Start of SOURCE DOCUMENT
Tara Khandelwal: Every art form can be taught. It has its own rules and it’s important to understand the basics before going ahead and experimenting with form and structure. Talent and hard work pushes you over the edge but understanding the basics is important. So yes I do think that creative writing can be taught and I also think the role of the editor is really interesting because oftentimes the editor will go beyond the basics. It is a collaboration with the writer and that’s the part that I enjoy the most. As the founder of Bound, I was really intrigued by the idea of teaching and providing skill building for creative professionals because I believe with a good foundation you can then go ahead and create something really interesting. Often it is counter-intuitive that people think that writing is just stream of consciousness and sure you can learn by doing but there is no harm in having a solid backing and foundation to help you build your skills.
Michelle D’costa: I think every aspiring writer requires a supportive infrastructure to hone their writing, whether it is learning the technical skills of the craft or cultivating a mindset to be receptive to peer feedback. I think writing workshops and classes really help in creating an atmosphere for writing in your life, like not just a writing discipline but it also shows you what you can do right and where you can go wrong. By getting guidance from established writers on what you can do better, you can save your time and you can achieve your dream rather than struggling on your own. Writing is an isolating task in itself, so discussing your work with people, figuring out what processes work for you really helps and I can say that because I am a writer myself and I do not know where I would have been if I didn’t have beta readers and mentors.
Rheea Mukherjee: When it comes to ‘teaching’ creative writing, I think it’s a space where we can bring attention and presence to craft. Understanding how our creativity can be channelled into tighter narratives while also understanding that while we can study all the rules, the pursuit of original writing comes from breaking some of them. My classes focus on how we all teach each other things and reveal perspectives that usually don’t come to light unless we’re sitting in a class being vulnerable and hungry to learn and unlearn together.
Tashan Mehta: I’ve always been a firm proponent of the idea that creative writing can’t be taught; not because it’s some magical and mysterious craft but because it’s so unique to the creator that any course or workshop runs the risk of limiting what is possible. Yet I’ve been a student of creative writing myself and later in my career, mentor, and I’ve been privileged to see how the act of simply coming together to learn what deeply matters to us can create far-reaching transformations. It’s not just about the fellow writers you meet or what you learn about the craft. It’s an act of simply sitting together and pouring attention into a practice that’s intrinsically human – a practice of self-expression and communication, of singularity and togetherness – that creates something wondrous.
End of SOURCE DOCUMENT
▶ [PROBLEMS AND TASKS]
• a. Going by the remarks on teaching creative writing, explain why Tashan Mehta has long held that creative writing can't be taught. Use one or two sentences.
• b. Answer these from the remarks on teaching creative writing, marking each answer to match:
(i) What did Tara Khandelwal found?
(ii) Which two kinds of people does Michelle D'costa credit when saying "I do not know where I would have been"?
(iii) According to Rheea Mukherjee, what does the pursuit of original writing come from?
Start of RECORDED INFORMATION
that began in PBEsol, and a hydrogen-like model with a calculated band mass of 0.29 free-electron masses binds it by roughly 0.041 eV. No negative state was found to be stable in the gap (though the crossing (+1/−1) lies only 0.23 eV inside the conduction band).", "At a charge of +1, it has 4 Si at 2.18 Å, where C had 4 Si at 1.89 Å.", "At a charge of −1 it or the atoms near it can rearrange, but the best such structure that was found misses being stable by 0.51 eV where it comes nearest: it has 4 Si at 2.20 to 2.28 Å, where C had 4 Si at 1.89 Å, and lies 0.5 Å off the site, and one Si atom has moved 0.9 Å away from the defect's site.", "Where Ir has a partly filled d or f shell, its levels are less sure, since r²SCAN misplaces such a shell.", "The supercell's shape and volume were held, and the strain around this Ir reaches its images, so the formation energies may be too high or too low.", "The chemical potentials rest on energies at 0 K in r²SCAN, by our DFT code, of the elements, the host and any competing phases, each relaxed within its symmetry and searched for lower magnetic states in small cells. Those phases were picked from lists of known and predicted crystals by earlier calculations and learned potentials' estimates, so one may have been missed. Unmeasured cells that seem to be only the host with a little of the guest weren't counted."], "on HSE06": ["Our DFT code then relaxed the perfect cell and three of the defect's structures in HSE06, on the same lattice. The perfect cell's atoms hardly moved. The valence-band top is the perfect cell's highest level, moved by HSE06's step from its k-point to the true top, and the gap of 2.2 eV is HSE06's by our DFT code.", "At each structure's end our DFT code searched for a lower electronic state, with the net spin free. The atoms were held in that search, so it can miss a state that is lower only once they have moved. For the states that count it found none more than 0.03 eV lower.", "With r²SCAN, VASP also relaxed the states that are stable or nearly so in a larger supercell, of 144 atoms whose images lie 12.7 Å apart, and corrected them likewise. That changed their energies by −0.05 eV at +1 and +0.04 eV at 0. HSE06 wasn't run in that cell, and its energies at those charges are given the same changes. Any other charge takes the change of the nearest one that was repeated.", "As the Fermi level rises through the gap, the defect's charge goes from +1 to 0. (+1/0) is shallow: no deeper state of its electron was found, and a hydrogen-like model with a calculated band mass of 0.29 free-electron masses binds it by roughly 0.041 eV. No negative state was found to be stable in the gap (though the crossing (+1/−1) lies only 0.13 eV inside the conduction band).", "Counting from the valence-band top, the study from r²SCAN's energies, in the same gap, has (+1/0) shallow, about 0.041 eV from the conduction-band bottom by a hydrogen-like model.", "At a charge of +1, it has 4 Si at 2.19 Å, where C had 4 Si at 1.89 Å.", "At a charge of −1 it can rearrange, but the best such structure that was found misses being stable by 0.29 eV where it comes nearest: it has 4 Si at 2.22 to 2.26 Å, where C had 4 Si at 1.89 Å, and lies 0.5 Å off the site, and one Si atom has moved 0.9 Å away from the defect's site.", "The defect's own relaxation in HSE06 gained 0.01 eV at +1, 0.02 eV at 0 and 0.03 eV at −1.", "Where Ir has a partly filled d or f shell, its levels are less sure, since its starting structures and spins come from semilocal functionals, and a hybrid too can misplace such a shell.", "A shallow level's depth isn't the hybrid's own, since the model takes the mass and permittivity that the study in r²SCAN used."], "on DD-RSH-CAM": ["Our DFT code then relaxed the perfect cell and three of the defect's structures in DD-RSH-CAM, on the same lattice. The perfect cell's atoms hardly moved. The valence-band top is the perfect cell's highest level, moved by DD-RSH-CAM's step from its k-point to the true top, and the gap of 2.4 eV is DD-RSH-CAM's by our DFT code. DD-RSH-CAM's share of exact exchange falls from 100% at short range to 15% at long range, which is the inverse of the crystal's electronic permittivity, and is half way between at 0.3 Å.", "At each structure's end our DFT code searched for a lower electronic state, with the net spin free. The atoms were held in that search, so it can miss a state that is lower only once they have moved. For the states that count it found none more than 0.03 eV lower.", "With r²SCAN, VASP also relaxed the states that are stable or nearly so in a larger supercell, of 144 atoms whose images lie 12.7 Å apart, and corrected them likewise. That changed their energies by −0.05 eV at +1 and +0.04 eV at 0. DD-RSH-CAM wasn't run in that cell, and its energies at those charges are given the same changes. Any other charge takes the change of the nearest one that was repeated.", "As the Fermi level rises through the gap, the defect's charge goes from +1 to 0. (+1/0) is shallow: no deeper state of its electron was found, and a hydrogen-like model with a calculated band mass of 0.29 free-electron masses binds it by roughly 0.041 eV. No negative state was found to be stable in the gap (though the crossing (+1/−1) lies only 0.05 eV inside the conduction band).", "Counting from the valence-band top, the study from r²SCAN's energies, in HSE06's gap of 2.2 eV, has (+1/0) shallow, about 0.041 eV from the conduction-band bottom by a hydrogen-like model.", "At a charge of +1, it has 4 Si at 2.19 Å, where C had 4 Si at 1.89 Å.", "At a charge of −1 it can rearrange, but the best such structure that was found misses being stable by 0.15 eV where it comes nearest: it has 4 Si at 2.21 to 2.26 Å, where C had 4 Si at 1.89 Å, and lies 0.5 Å off the site, and one Si atom has moved 0.9 Å away from the defect's site.", "The defect's own relaxation in DD-RSH-CAM gained 0.01 eV at +1, 0.02 eV at 0 and 0.02 eV at −1.", "Where Ir has a partly filled d or f shell, its levels are less sure, since its starting structures and spins come from semilocal functionals, and a hybrid too can misplace such a shell.", "A shallow level's depth isn't the hybrid's own, since the model takes the mass and permittivity that the study in r²SCAN used."]}, "run_times": ["HSE06 single point, with a search for lower states, in our DFT code (72 atoms): 85 s on 8 vCPUs (AMD EPYC).", "HSE06 relaxation, with a search for lower states, in our DFT code (72 atoms): 34 s on 8 vCPUs (AMD EPYC).", "HSE06 band edges of the host in our DFT code (2 atoms): 5 s on 16 vCPUs (AMD EPYC).", "HSE06 relaxation, with a search for lower states, in our DFT code, 3 runs (72 atoms): 15 to 22 s each on one H200.", "DD-RSH-CAM single point, with a search for lower states, in our DFT code (72 atoms): 107 s on 8 vCPUs (AMD EPYC).", "DD-RSH-CAM relaxation, with a search for lower states, in our DFT code (72 atoms): 48 s on 8 vCPUs (AMD EPYC).", "DD-RSH-CAM band edges of the host in our DFT code (2 atoms): 7 s on 16 vCPUs (AMD EPYC).", "DD-RSH-CAM relaxation, with a search for lower states, in our DFT code, 3 runs (72 atoms): 19 to 28 s each on one H200.", "HSE06 single point of a reference in our DFT code, 2 runs (1 to 4 atoms): 13 to 16 s each on 8 vCPUs (AMD EPYC).", "r²SCAN single point, with a search for lower states, in our DFT code, 2 runs (72 atoms): 24 to 28 s each on 8 vCPUs (AMD EPYC).", "r²SCAN single point of a reference in our DFT code, 2 runs (1 to 4 atoms): 4 to 5 s each on 8 vCPUs (AMD EPYC)."]}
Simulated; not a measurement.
{"series": "Wet etching by water, with 3 further water molecules: M(OH)₃–OSi(OH)₃", "what_changes": "the element M", "about": "These values are gathered from the members' own records, and the series may have further members that aren't given here. A pair of members is compared in the methods that have both. The methods disagree on it if two put it in opposite orders, each by more than any stated margin, and it's otherwise too close to tell if one is within that margin. Signs are counted likewise. A percentage is null where the mean size is within the margin. Agreement between methods doesn't show that they're right.", "quantities": [{"quantity": "the free-energy barrier at 25 °C, in kJ/mol, as the largest rise from the separate reactants, their complex or an intermediate", "methods_and_checks": ["Each cluster is a free molecule, whose name gives the bond that breaks after a dash, or as atoms 1 and 2 of its SMILES, and one step's rate isn't a film's etch rate. The functionals' values are def2-TZVPD single points by PySCF 2.15.1, in SMD water unless another continuum is named, on B3LYP-D4's structures, which a learned potential proposed, and with B3LYP-D4's vibrations. Any CCSD(T) is Psi4 1.11's DLPNO, with MP2's correction to the basis limit and ωB97M-V's solvation. The separate reactants are the cluster alone, and the etchant with its waters, each at 1 mol/L but for water, which is pure. These calculations missed their check against measurements. ωB97M-V's barriers are 14 kJ/mol (18%) off on average for molecules in water, and order 50 of 53 clearly different pairs rightly, but its differences are about as far off as the measured ones are large. Against films' etch rates it's 29 kJ/mol (31%) off for Si, Ge and their compounds, and 41 (51%) too low for metals' oxides. It orders only 25 of 35 clear pairs of films rightly, and wrongly makes nitride faster than silica in dilute HF, and Ge slower than Si in H₂O₂.", {"for": ["Sn(OH)₃–OSi(OH)₃", "Ti(OH)₃–OSi(OH)₃", "Zr(OH)₃–OSi(OH)₃", "Hf(OH)₃–OSi(OH)₃"], "about": "A metal starts with at most four neighbours here, fewer than it has in many solids, and so may react far more easily than its film. Its levels include its uptake of water, which is taken to be fast, so they aren't like for like with a nonmetal's. B3LYP-D4, which chose how much it takes up, binds each further ligand about 10 kJ/mol more weakly than ωB97M-V, so it may have too few."}], "members": [{"member": "Si(OH)₃–OSi(OH)₃", "note": "Associative.", "ωB97M-V": 82.0, "PBE0-D3(BJ)": 79.7, "r²SCAN-D4": 75.2, "LC-ωPBE-D3(BJ)": 78.9, "CCSD(T)": 92.7, "ωB97M-V in C-PCM": 86.3}, {"member": "Ge(OH)₃–OSi(OH)₃", "note": "Associative. Its record lists a doubt.", "ωB97M-V": 50.1, "PBE0-D3(BJ)": 45.2, "r²SCAN-D4": 36.8, "LC-ωPBE-D3(BJ)": 52.8, "ωB97M-V in C-PCM": 56.6}, {"member": "Sn(OH)₃–OSi(OH)₃", "note": "Hydrolysis. Its record lists a doubt.", "ωB97M-V": 45.8, "PBE0-D3(BJ)": 37.6, "r²SCAN-D4": 43.2, "LC-ωPBE-D3(BJ)": 46.0, "ωB97M-V in C-PCM": 51.8}, {"member": "Ti(OH)₃–OSi(OH)₃", "note": "Hydrolysis.", "ωB97M-V": 32.1, "PBE0-D3(BJ)": 27.6, "r²SCAN-D4": 29.3, "LC-ωPBE-D3(BJ)": 32.6, "ωB97M-V in C-PCM": 33.7}, {"member": "Zr(OH)₃–OSi(OH)₃", "note": "Hydrolysis.", "ωB97M-V": 54.6, "PBE0-D3(BJ)": 43.7, "r²SCAN-D4": 46.4, "LC-ωPBE-D3(BJ)": 49.9, "ωB97M-V in C-PCM": 63.8}, {"member": "Hf(OH)₃–OSi(OH)₃", "note": "Hydrolysis.", "ωB97M-V": 54.5, "PBE0-D3(BJ)": 43.6, "r²SCAN-D4": 44.5, "LC-ωPBE-D3(BJ)": 49.5, "ωB97M-V in C-PCM": 65.2}], "agreement": {"margin": 4.0, "all methods": {"on_each_member's_sign": {"agree": 6, "disagree": 0}, "on_each_pair's_order": {"agree": 9, "disagree": 1, "too_close_to_tell": 5}}, "PBE0-D3(BJ) against ωB97M-V": {"on_each_member's_sign": {"agree": 6, "disagree": 0}, "on_each_pair's_order": {"agree": 12, "disagree": 0, "too_close_to_tell": 3}, "mean_difference": -6.95, "mean_absolute_difference_as_percent_of_the_mean_size": 13.1, "mean_absolute_difference_in_changes_between_members_as_percent_of_their_mean_size": 23.4}, "r²SCAN-D4 against ωB97M-V": {"on_each_member's_sign": {"agree": 6, "disagree": 0}, "on_each_pair's_order": {"agree": 11, "disagree": 1, "too_close_to_tell": 3}, "mean_difference": -7.28, "mean_absolute_difference_as_percent_of_the_mean_size": 13.7, "mean_absolute_difference_in_changes_between_members_as_percent_of_their_mean_size": 27.3}, "LC-ωPBE-D3(BJ) against ωB97M-V": {"on_each_member's_sign": {"agree": 6, "disagree": 0}, "on_each_pair's_order": {"agree": 10, "disagree": 0, "too_close_to_tell": 5}, "mean_difference": -1.57, "mean_absolute_difference_as_percent_of_the_mean_size": 5.1, "mean_absolute_difference_in_changes_between_members_as_percent_of_their_mean_size": 20.5}, "ωB97M-V in C-PCM against ωB97M-V": {"on_each_member's_sign": {"agree": 6, "disagree": 0}, "on_each_pair's_order": {"agree": 14, "disagree": 0, "too_close_to_tell": 1}, "mean_difference": 6.38, "mean_absolute_difference_as_percent_of_the_mean_size": 12.0, "mean_absolute_difference_in_changes_between_members_as_percent_of_their_mean_size": 21.7}}}, {"quantity": "the path's highest free energy above the separate reactants at 25 °C, in kJ/mol", "methods_and_checks": ["Each cluster is a free molecule, whose name gives the bond that breaks after a dash, or as atoms 1 and 2 of its SMILES, and one step's rate isn't a film's etch rate. The functionals' values are def2-TZVPD single points by PySCF 2.15.1, in SMD water unless another continuum is named, on B3LYP-D4's structures, which a learned potential proposed, and with B3LYP-D4's vibrations. Any CCSD(T) is Psi4 1.11's DLPNO, with MP2's correction to the basis limit and ωB97M-V's solvation. The separate reactants are the cluster alone, and the etchant with its waters, each at 1 mol/L but for water, which is pure. These calculations missed their check against measurements. ωB97M-V's barriers are 14 kJ/mol (18%) off on average for molecules in water, and order 50 of 53 clearly different pairs rightly, but its differences are about as far off as the measured ones are large. Against films' etch rates it's 29 kJ/mol (31%) off for Si, Ge and their compounds, and 41 (51%) too low for metals' oxides. It orders only 25 of 35 clear pairs of films rightly, and wrongly makes nitride faster than silica in dilute HF, and Ge slower than Si in H₂O₂.", {"for": ["Sn(OH)₃–OSi(OH)₃", "Ti(OH)₃–OSi(OH)₃", "Zr(OH)₃–OSi(OH)₃", "Hf(OH)₃–OSi(OH)₃"], "about": "A metal starts with at most four neighbours here, fewer than it has in many solids, and so may react far more easily than its film. Its levels include its uptake of water, which is taken to be fast, so they aren't like for like with a nonmetal's. B3LYP-D4, which chose how much it takes up, binds each further ligand about 10 kJ/mol more weakly than ωB97M-V, so it may have too few."}], "members": [{"member": "Si(OH)₃–OSi(OH)₃", "ωB97M-V": 82.0, "PBE0-D3(BJ)": 72.5, "r²SCAN-D4": 66.1, "LC-ωPBE-D3(BJ)": 78.9, "CCSD(T)": 92.7, "ωB97M-V in C-PCM": 84.5}, {"member": "Ge(OH)₃–OSi(OH)₃", "ωB97M-V": 50.1, "PBE0-D3(BJ)": 44.4, "r²SCAN-D4": 32.5, "LC-ωPBE-D3(BJ)": 52.8, "ωB97M-V in C-PCM": 56.6}, {"member": "Sn(OH)₃–OSi(OH)₃", "ωB97M-V": 1.0, "PBE0-D3(BJ)": 1.2, "r²SCAN-D4": -11.1, "LC-ωPBE-D3(BJ)": 5.6, "ωB97M-V in C-PCM": 0.7}, {"member": "Ti(OH)₃–OSi(OH)₃", "ωB97M-V": 30.7, "PBE0-D3(BJ)": 27.3, "r²SCAN-D4": 21.0, "LC-ωPBE-D3(BJ)": 32.6, "ωB97M-V in C-PCM": 29.3}, {"member": "Zr(OH)₃–OSi(OH)₃", "ωB97M-V": 16.1, "PBE0-D3(BJ)": 17.8, "r²SCAN-D4": 5.6, "LC-ωPBE-D3(BJ)": 18.6, "ωB97M-V in C-PCM": 5.7}, {"member": "Hf(OH)₃–OSi(OH)₃", "ωB97M-V": 9.0, "PBE0-D3(BJ)": 11.4, "r²SCAN-D4": -1.0, "LC-ωPBE-D3(BJ)": 11.4, "ωB97M-V in C-PCM": -1.5}], "agreement": {"margin": 4.0, "all methods": {"on_each_member's_sign": {"agree": 4, "disagree": 1, "too_close_to_tell": 1}, "on_each_pair's_order": {"agree": 14, "disagree": 0, "too_close_to_tell": 1}}, "PBE0-D3(BJ) against ωB97M-V": {"on_each_member's_sign": {"agree": 5, "disagree": 0, "too_close_to_tell": 1}, "on_each_pair's_order": {"agree": 15, "disagree": 0}, "mean_difference": -2.38, "mean_absolute_difference_as_percent_of_the_mean_size": 12.1, "mean_absolute_difference_in_changes_between_members_as_percent_of_their_mean_size": 15.7}, "r²SCAN-D4 against ωB97M-V": {"on_each_member's_sign": {"agree": 4, "disagree": 0, "too_close_to_tell": 2}, "on_each_pair's_order": {"agree": 15, "disagree": 0}, "mean_difference": -12.6, "mean_absolute_difference_as_percent_of_the_mean_size": 40.1, "mean_absolute_difference_in_changes_between_members_as_percent_of_their_mean_size": 10.8}, "LC-ωPBE-D3(BJ) against ωB97M-V": {"on_each_member's_sign": {"agree": 5, "disagree": 0, "too_close_to_tell": 1}, "on_each_pair's_order": {"agree": 15, "disagree": 0}, "mean_difference": 1.83, "mean_absolute_difference_as_percent_of_the_mean_size": 9.1, "mean_absolute_difference_in_changes_between_members_as_percent_of_their_mean_size": 7.6}, "ωB97M-V in C-PCM against ωB97M-V": {"on_each_member's_sign": {"agree": 4, "disagree": 0, "too_close_to_tell": 2}, "on_each_pair's_order": {"agree": 14, "disagree": 0, "too_close_to_tell": 1}, "mean_difference": -2.27, "mean_absolute_difference_as_percent_of_the_mean_size": 16.7, "mean_absolute_difference_in_changes_between_members_as_percent_of_their_mean_size": 23.0}}}, {"quantity": "the free energy of the whole reaction with the neutral reagent, between separate molecules with no explicit water at 25 °C, in kJ/mol", "methods_and_checks": ["Each cluster is a free molecule, whose name gives the bond that breaks after a dash, or as atoms 1 and 2 of its SMILES, and one step's rate isn't a film's etch rate. The functionals' values are def2-TZVPD single points by PySCF 2.15.1, in SMD water unless another continuum is named, on B3LYP-D4's structures, which a learned potential proposed, and with B3LYP-D4's vibrations. Any CCSD(T) is Psi4 1.11's DLPNO, with MP2's correction to the basis limit and ωB97M-V's solvation. The separate reactants are the cluster alone, and the etchant with its waters, each at 1 mol/L but for water, which is pure.", "Against eight measured equilibria, ωB97M-V's net reactions are 28 kJ/mol (109%) too favourable for the four in which HF replaces a borate's OH, and 6 (47%) off on average for the rest."], "members": [{"member": "Si(OH)₃–OSi(OH)₃", "ωB97M-V": 0.0, "PBE0-D3(BJ)": 0.2, "r²SCAN-D4": -0.7, "LC-ωPBE-D3(BJ)": 1.8, "CCSD(T)": 1.7, "ωB97M-V in C-PCM": 1.0}, {"member": "Ge(OH)₃–OSi(OH)₃", "ωB97M-V": -4.6, "PBE0-D3(BJ)": -4.3, "r²SCAN-D4": -5.4, "LC-ωPBE-D3(BJ)": -3.3, "CCSD(T)": -4.2, "ωB97M-V in C-PCM": 0.0}, {"member": "Sn(OH)₃–OSi(OH)₃", "ωB97M-V": -6.4, "PBE0-D3(BJ)": -5.8, "r²SCAN-D4": -7.1, "LC-ωPBE-D3(BJ)": -4.6, "CCSD(T)": -5.3, "ωB97M-V in C-PCM": -5.3}, {"member": "Ti(OH)₃–OSi(OH)₃", "ωB97M-V": 3.1, "PBE0-D3(BJ)": 5.1, "r²SCAN-D4": 3.7, "LC-ωPBE-D3(BJ)": 4.8, "CCSD(T)": 8.7, "ωB97M-V in C-PCM": 2.5}, {"member": "Zr(OH)₃–OSi(OH)₃", "ωB97M-V": 12.7, "PBE0-D3(BJ)": 13.3, "r²SCAN-D4": 11.0, "LC-ωPBE-D3(BJ)": 14.9, "CCSD(T)": 15.8, "ωB97M-V in C-PCM": 12.4}, {"member": "Hf(OH)₃–OSi(OH)₃", "ωB97M-V": 15.2, "PBE0-D3(BJ)": 15.4, "r²SCAN-D4": 13.2, "LC-ωPBE-D3(BJ)": 17.0, "CCSD(T)": 17.6, "ωB97M-V in C-PCM": 15.5}], "agreement": {"margin": 4.0, "all methods": {"on_each_member's_sign": {"agree": 3, "disagree": 0, "too_close_to_tell": 3}, "on_each_pair's_order": {"agree": 10, "disagree": 0, "too_close_to_tell": 5}}, "PBE0-D3(BJ) against ωB97M-V": {"on_each_member's_sign": {"agree": 4, "disagree": 0, "too_close_to_tell": 2}, "on_each_pair's_order": {"agree": 12, "disagree": 0, "too_close_to_tell": 3}, "mean_difference": 0.65, "mean_absolute_difference_as_percent_of_the_mean_size": 9.3, "mean_absolute_difference_in_changes_between_members_as_percent_of_their_mean_size": 6.4}, "r²SCAN-D4 against ωB97M-V": {"on_each_member's_sign": {"agree": 4, "disagree": 0, "too_close_to_tell": 2}, "on_each_pair's_order": {"agree": 12, "disagree": 0, "too_close_to_tell": 3}, "mean_difference": -0.883, "mean_absolute_difference_as_percent_of_the_mean_size": 15.5, "mean_absolute_difference_in_changes_between_members_as_percent_of_their_mean_size": 9.9}, "LC-ωPBE-D3(BJ) against ωB97M-V": {"on_each_member's_sign": {"agree": 3, "disagree": 0, "too_close_to_tell": 3}, "on_each_pair's_order": {"agree": 12, "disagree": 0, "too_close_to_tell": 3}, "mean_difference": 1.77, "mean_absolute_difference_as_percent_of_the_mean_size": 25.2, "mean_absolute_difference_in_changes_between_members_as_percent_of_their_mean_size": 2.9}, "CCSD(T) against ωB97M-V": {"on_each_member's_sign": {"agree": 4, "disagree": 0, "too_close_to_tell": 2}, "on_each_pair's_order": {"agree": 12, "disagree": 0, "too_close_to_tell": 3}, "mean_difference": 2.38, "mean_absolute_difference_as_percent_of_the_mean_size": 34.0, "mean_absolute_difference_in_changes_between_members_as_percent_of_their_mean_size": 20.1}, "ωB97M-V in C-PCM against ωB97M-V": {"on_each_member's_sign": {"agree": 3, "disagree": 0, "too_close_to_tell": 3}, "on_each_pair's_order": {"agree": 10, "disagree": 0, "too_close_to_tell": 5}, "mean_difference": 1.02, "mean_absolute_difference_as_percent_of_the_mean_size": 18.8, "mean_absolute_difference_in_changes_between_members_as_percent_of_their_mean_size": 19.0}}}]}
End of RECORDED INFORMATION
▶ [TASK-BY-TASK OUTPUTS]
• a. Tashan Mehta holds this view because creative writing is so unique to the creator that any course or workshop runs the risk of limiting what is possible. The reason is not that it is some magical and mysterious craft.

• b.
(i) Bound
(ii) Beta readers and mentors
(iii) Breaking some of the rules